An alleged violation of the golden rule was one basis of the appeal in Tingle v. American Home Insurance Co., No. 10-71 (La.App. 3d Cir. June 11, 2010). On March 5, 2006, Brian Montgomery was driving his tractor-trailer while intoxicated in Lake Charles. He ran a red light and slammed into the car of Levi and Tasha Tingle. The Tingles’ two-year-old daughter, Madison, who was also in the car, was killed; her parents suffered severe injuries. The Tingles settled with Montgomery’s employer, Boots Smith, for the limits of his primary liability insurance policy. The Tingles then filed suit against Smith’s excess insurance carrier, American Home Insurance Co. At the trial, the jury awarded the Tingles over $10 million in damages, of which approximately half were punitive damages.

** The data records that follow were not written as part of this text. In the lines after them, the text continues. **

Relaxed structures: HfTiGa2

In HfTiGa2, one Hf atom in 8 was replaced by Sc, Mo or W. All runs used one cell of 32 atoms, in which the atoms and the lattice relaxed.

HfTiGa2 (P4/mmm), relaxed in r2SCAN:
{"group": "P4/mmm", "cell": {"a": 4.088, "c": 4.02}, "sites": [["Ga", "2e", 0, 0.5, 0.5], ["Hf", "1a", 0, 0, 0], ["Ti", "1c", 0.5, 0.5, 0]]}

HfTiGa2 (P4/mmm), relaxed in PBEsol:
{"group": "P4/mmm", "cell": {"a": 4.067, "c": 3.977}, "sites": [["Ga", "2e", 0, 0.5, 0.5], ["Hf", "1a", 0, 0, 0], ["Ti", "1c", 0.5, 0.5, 0]]}

HfTiGa2 (P4/mmm), relaxed in HSE06:
{"group": "P4/mmm", "cell": {"a": 4.085, "c": 4.062}, "sites": [["Ga", "2e", 0, 0.5, 0.5], ["Hf", "1a", 0, 0, 0], ["Ti", "1c", 0.5, 0.5, 0]]}

Sc substituting for Hf in HfTiGa2 (P4/mmm), 1 in 8, relaxed in r2SCAN:
{"group": "I4/mmm", "cell": {"a": 8.181, "c": 16.067}, "sites": [["Ga", "16n", 0, 0.2494, 0.125], ["Ga", "16n", 0, 0.2507, 0.375], ["Hf", "2b", 0, 0, 0.5], ["Hf", "4c", 0, 0.5, 0], ["Hf", "4d", 0, 0.5, 0.25], ["Hf", "4e", 0, 0, 0.2512], ["Sc", "2a", 0, 0, 0], ["Ti", "8f", 0.25, 0.25, 0.25], ["Ti", "8h", 0.2483, 0.2483, 0.5]]}

Sc substituting for Hf in HfTiGa2 (P4/mmm), 1 in 8, relaxed in PBEsol:
{"group": "I4/mmm", "cell": {"a": 8.139, "c": 15.898}, "sites": [["Ga", "16n", 0, 0.2494, 0.125], ["Ga", "16n", 0, 0.2506, 0.375], ["Hf", "2b", 0, 0, 0.5], ["Hf", "4c", 0, 0.5, 0], ["Hf", "4d", 0, 0.5, 0.25], ["Hf", "4e", 0, 0, 0.2511], ["Sc", "2a", 0, 0, 0], ["Ti", "8f", 0.25, 0.25, 0.25], ["Ti", "8h", 0.2484, 0.2484, 0.5]]}

Sc substituting for Hf in HfTiGa2 (P4/mmm), 1 in 8, relaxed in HSE06:
{"group": "I4/mmm", "cell": {"a": 8.175, "c": 16.235}, "sites": [["Ga", "16n", 0, 0.2494, 0.125], ["Ga", "16n", 0, 0.2506, 0.3751], ["Hf", "2b", 0, 0, 0.5], ["Hf", "4c", 0, 0.5, 0], ["Hf", "4d", 0, 0.5, 0.25], ["Hf", "4e", 0, 0, 0.2512], ["Sc", "2a", 0, 0, 0], ["Ti", "8f", 0.25, 0.25, 0.25], ["Ti", "8h", 0.2489, 0.2489, 0.5]]}

Mo substituting for Hf in HfTiGa2 (P4/mmm), 1 in 8, relaxed in r2SCAN:
{"group": "I4/mmm", "cell": {"a": 8.12, "c": 16.078}, "sites": [["Ga", "16n", 0, 0.2436, 0.1249], ["Ga", "16n", 0, 0.2513, 0.3765], ["Hf", "2b", 0, 0, 0.5], ["Hf", "4c", 0, 0.5, 0], ["Hf", "4d", 0, 0.5, 0.25], ["Hf", "4e", 0, 0, 0.254], ["Mo", "2a", 0, 0, 0], ["Ti", "8f", 0.25, 0.25, 0.25], ["Ti", "8h", 0.2412, 0.2412, 0]]}

Mo substituting for Hf in HfTiGa2 (P4/mmm), 1 in 8, relaxed in PBEsol:
{"group": "I4/mmm", "cell": {"a": 8.078, "c": 15.919}, "sites": [["Ga", "16n", 0, 0.2438, 0.1249], ["Ga", "16n", 0, 0.2513, 0.3765], ["Hf", "2b", 0, 0, 0.5], ["Hf", "4c", 0, 0.5, 0], ["Hf", "4d", 0, 0.5, 0.25], ["Hf", "4e", 0, 0, 0.2538], ["Mo", "2a", 0, 0, 0], ["Ti", "8f", 0.25, 0.25, 0.25], ["Ti", "8h", 0.2411, 0.2411, 0]]}

Mo substituting for Hf in HfTiGa2 (P4/mmm), 1 in 8, relaxed in HSE06:
{"group": "I4/mmm", "cell": {"a": 8.115, "c": 16.227}, "sites": [["Ga", "16n", 0, 0.2431, 0.1248], ["Ga", "16n", 0, 0.2519, 0.3766], ["Hf", "2b", 0, 0, 0.5], ["Hf", "4c", 0, 0.5, 0], ["Hf", "4d", 0, 0.5, 0.25], ["Hf", "4e", 0, 0, 0.2549], ["Mo", "2a", 0, 0, 0], ["Ti", "8f", 0.25, 0.25, 0.25], ["Ti", "8h", 0.2411, 0.2411, 0]]}

W substituting for Hf in HfTiGa2 (P4/mmm), 1 in 8, relaxed in r2SCAN:
{"group": "I4/mmm", "cell": {"a": 8.121, "c": 16.079}, "sites": [["Ga", "16n", 0, 0.2433, 0.1249], ["Ga", "16n", 0, 0.2514, 0.3765], ["Hf", "2b", 0, 0, 0.5], ["Hf", "4c", 0, 0.5, 0], ["Hf", "4d", 0, 0.5, 0.25], ["Hf", "4e", 0, 0, 0.2543], ["Ti", "8f", 0.25, 0.25, 0.25], ["Ti", "8h", 0.2407, 0.2407, 0], ["W", "2a", 0, 0, 0]]}

W substituting for Hf in HfTiGa2 (P4/mmm), 1 in 8, relaxed in PBEsol:
{"group": "I4/mmm", "cell": {"a": 8.08, "c": 15.92}, "sites": [["Ga", "16n", 0, 0.2437, 0.125], ["Ga", "16n", 0, 0.2515, 0.3765], ["Hf", "2b", 0, 0, 0.5], ["Hf", "4c", 0, 0.5, 0], ["Hf", "4d", 0, 0.5, 0.25], ["Hf", "4e", 0, 0, 0.2542], ["Ti", "8f", 0.25, 0.25, 0.25], ["Ti", "8h", 0.2406, 0.2406, 0], ["W", "2a", 0, 0, 0]]}

W substituting for Hf in HfTiGa2 (P4/mmm), 1 in 8, relaxed in HSE06:
{"group": "I4/mmm", "cell": {"a": 8.115, "c": 16.228}, "sites": [["Ga", "16n", 0, 0.243, 0.1248], ["Ga", "16n", 0, 0.2518, 0.3766], ["Hf", "2b", 0, 0, 0.5], ["Hf", "4c", 0, 0.5, 0], ["Hf", "4d", 0, 0.5, 0.25], ["Hf", "4e", 0, 0, 0.255], ["Ti", "8f", 0.25, 0.25, 0.25], ["Ti", "8h", 0.2409, 0.2409, 0], ["W", "2a", 0, 0, 0]]}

On appeal, American argued that the trial court erred in permitting the Tingles’ attorney to “implore the jury to put themselves in the [Tingles’] shoes.” (The court did not include in its opinion exactly what the Tingles’ attorney said in his closing argument.) But the court declared that it “prefer[s] to allow the trial court latitude to conduct a trial,” citing a line of Louisiana cases espousing the view that

“Great latitude is permitted in argument before a civil jury, subject to regulation by the trial court whose duty is to confine argument within proper bounds.” Temple v. Liberty Mutual Insurance Company, 316 So.2d 783 (La.App. 1st Cir. 1975).
“Unless the contrary is shown, the trial court’s rulings regarding alleged improper argument are presumed to have been made within the trial court’s discretion. Luquette v. Bouillion, 184 So.2d 766 (La.App. 3rd Cir. 1966).

Incidentally, the court also dismissed by the same reasoning American’s similar argument that the trial court erroneously permitted the Tingles’ counsel to prejudice the jury by emphasizing that Montgomery was from out-of-state. The court noted that American objected to this “home cooking” during the trial, but the trial judge apparently “did not find [it] particularly inflammatory.” As a result, the court found “no abuse of the trial court’s great discretion” in overruling the objection.

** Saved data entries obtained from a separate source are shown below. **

Relaxed surfaces of NiPtSb2 (P-3m1)

Miller indices refer to the conventional cell with roughly a = 4.0 Å, c = 5.3 Å. A slab's termination, or an adsorbate's site, needn't be the most stable one. Unless it was free, the lattice is the bulk crystal's, which may come from another functional.

A (10-10) slab (3 Ni, 3 Pt and 6 Sb atoms), relaxed in RPBE:
12
Lattice="4.1432 0 0 0 5.3727 0 0 0 23.8482" pbc="T T F"
Sb 0 4.082 7.302
Pt 2.072 2.672 8.46
Ni 2.072 5.32 8.464
Sb 0 1.211 9.445
Sb 2.072 4.11 10.797
Ni 0 0 11.924
Pt 0 2.686 11.924
Sb 2.072 1.262 13.051
Sb 0 4.162 14.404
Ni 2.072 0.053 15.384
Pt 2.072 2.701 15.388
Sb 0 1.291 16.547

A (10-10) slab with C added as an adsorbate (1 C, 6 Ni, 6 Pt and 12 Sb atoms), relaxed in RPBE with the first 16 atoms held:
25
Lattice="4.1432 5.3727 0 -4.1432 5.3727 0 0 0 23.8482" pbc="T T F"
Sb 0 4.082 6.052
Sb 0 9.455 6.052
Ni -2.072 5.32 7.214
Ni 2.072 5.32 7.214
Pt -2.072 8.045 7.21
Pt 2.072 8.045 7.21
Sb 0 1.211 8.195
Sb 0 6.584 8.195
Sb -2.072 4.11 9.547
Sb 2.072 4.11 9.547
Ni 0 0 10.674
Pt 0 2.686 10.674
Ni 0 5.373 10.674
Pt 0 8.059 10.674
Sb -2.072 6.635 11.801
Sb 2.072 6.635 11.801
Sb 0.024 4.205 13.099
Sb 0.037 9.443 13.136
Pt -1.951 2.698 14.144
Ni 2.15 5.349 14.108
Ni -2.066 5.399 14.148
Pt 2.057 2.714 14.226
C -1.038 6.617 15.007
Sb 0.006 1.215 15.405
Sb 0.832 6.597 15.957

A (10-10) slab with C added as an adsorbate (1 C, 6 Ni, 6 Pt and 12 Sb atoms), relaxed in RPBE with the first 16 atoms held:
25
Lattice="4.1432 5.3727 0 -4.1432 5.3727 0 0 0 23.8482" pbc="T T F"
Sb 0 4.082 6.052
Sb 0 9.455 6.052
Ni -2.072 5.32 7.214
Ni 2.072 5.32 7.214
Pt -2.072 8.045 7.21
Pt 2.072 8.045 7.21
Sb 0 1.211 8.195
Sb 0 6.584 8.195
Sb -2.072 4.11 9.547
Sb 2.072 4.11 9.547
Ni 0 0 10.674
Pt 0 2.686 10.674
Ni 0 5.373 10.674
Pt 0 8.059 10.674
Sb -2.072 6.635 11.801
Sb 2.072 6.635 11.801
Sb 0 4.083 13.048
Sb 0 9.631 13.196
Pt -2.05 2.782 14.191
Pt 2.05 2.782 14.191
Ni -1.781 5.511 14.345
Ni 1.781 5.511 14.345
C 0 5.624 14.835
Sb 0 1.264 15.266
Sb 0 7.519 15.852

A (10-10) slab (6 Ni, 6 Pt and 12 Sb atoms), relaxed in RPBE with the first 16 atoms held:
24
Lattice="4.1432 5.3727 0 -4.1432 5.3727 0 0 0 23.8482" pbc="T T F"
Sb 0 4.082 6.052
Sb 0 9.455 6.052
Ni -2.072 5.32 7.214
Ni 2.072 5.32 7.214
Pt -2.072 8.045 7.21
Pt 2.072 8.045 7.21
Sb 0 1.211 8.195
Sb 0 6.584 8.195
Sb -2.072 4.11 9.547
Sb 2.072 4.11 9.547
Ni 0 0 10.674
Pt 0 2.686 10.674
Ni 0 5.373 10.674
Pt 0 8.059 10.674
Sb -2.072 6.635 11.801
Sb 2.072 6.635 11.801
Sb 0.013 4.163 13.165
Sb 0.013 9.535 13.165
Pt -2.058 2.7 14.134
Ni -2.058 5.42 14.139
Ni 2.086 5.42 14.138
Pt -2.058 8.072 14.135
Sb 0.014 1.274 15.29
Sb 0.016 6.647 15.29

A (10-10) slab with CH3 added as an adsorbate (1 C, 3 H, 6 Ni, 6 Pt and 12 Sb atoms), relaxed in RPBE with the first 16 atoms held:
28
Lattice="4.1432 5.3727 0 -4.1432 5.3727 0 0 0 23.8482" pbc="T T F"
Sb 0 4.082 6.052
Sb 0 9.455 6.052
Ni -2.072 5.32 7.214
Ni 2.072 5.32 7.214
Pt -2.072 8.045 7.21
Pt 2.072 8.045 7.21
Sb 0 1.211 8.195
Sb 0 6.584 8.195
Sb -2.072 4.11 9.547
Sb 2.072 4.11 9.547
Ni 0 0 10.674
Pt 0 2.686 10.674
Ni 0 5.373 10.674
Pt 0 8.059 10.674
Sb -2.072 6.635 11.801
Sb 2.072 6.635 11.801
Sb 0 9.472 13.115
Sb -0.001 4.191 13.154
Pt -2.078 2.72 14.175
Pt 2.077 2.722 14.176
Ni -2.072 5.422 14.155
Ni 2.071 5.422 14.156
Sb 0.001 1.294 15.247
Sb -0.001 6.65 15.308
C -0.001 1.472 17.449
H -0.197 2.52 17.7
H 3.351 6.2 17.847
H -3.162 6.535 17.822

A (10-10) slab with CH3 added as an adsorbate (1 C, 3 H, 6 Ni, 6 Pt and 12 Sb atoms), relaxed in RPBE with the first 16 atoms held:
28
Lattice="4.1432 5.3727 0 -4.1432 5.3727 0 0 0 23.8482" pbc="T T F"
Sb 0 4.082 6.052
Sb 0 9.455 6.052
Ni -2.072 5.32 7.214
Ni 2.072 5.32 7.214
Pt -2.072 8.045 7.21
Pt 2.072 8.045 7.21
Sb 0 1.211 8.195
Sb 0 6.584 8.195
Sb -2.072 4.11 9.547
Sb 2.072 4.11 9.547
Ni 0 0 10.674
Pt 0 2.686 10.674
Ni 0 5.373 10.674
Pt 0 8.059 10.674
Sb -2.072 6.635 11.801
Sb 2.072 6.635 11.801
Sb -0.007 4.03 13.151
Sb 0.007 9.403 13.151
Ni 2.072 5.3 13.995
Ni -2.071 5.316 14.085
Pt 2.071 7.955 14.176
Pt -2.072 7.969 14.37
Sb -0.045 1.076 15.285
Sb 0.046 6.449 15.284
C 2.072 3.272 16.441
H 1.177 3.872 16.641
H 2.967 3.871 16.642
H -2.072 7.773 17.112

Although this appeal was ultimately resolved with the Tingles’ receiving sizable damage awards, things could have turned out quite differently if the trial judge had found their attorney’s statements inflammatory or prejudicial. With so much discretion afforded the trial judge, it would be foolish for a plaintiff to risk making an argument that could result in a mistrial at such a late stage, only further delaying a damages award. For this reason, a plaintiff should always select competent trial counsel who can deliver a compelling and persuasive closing argument while avoiding the prejudice minefield.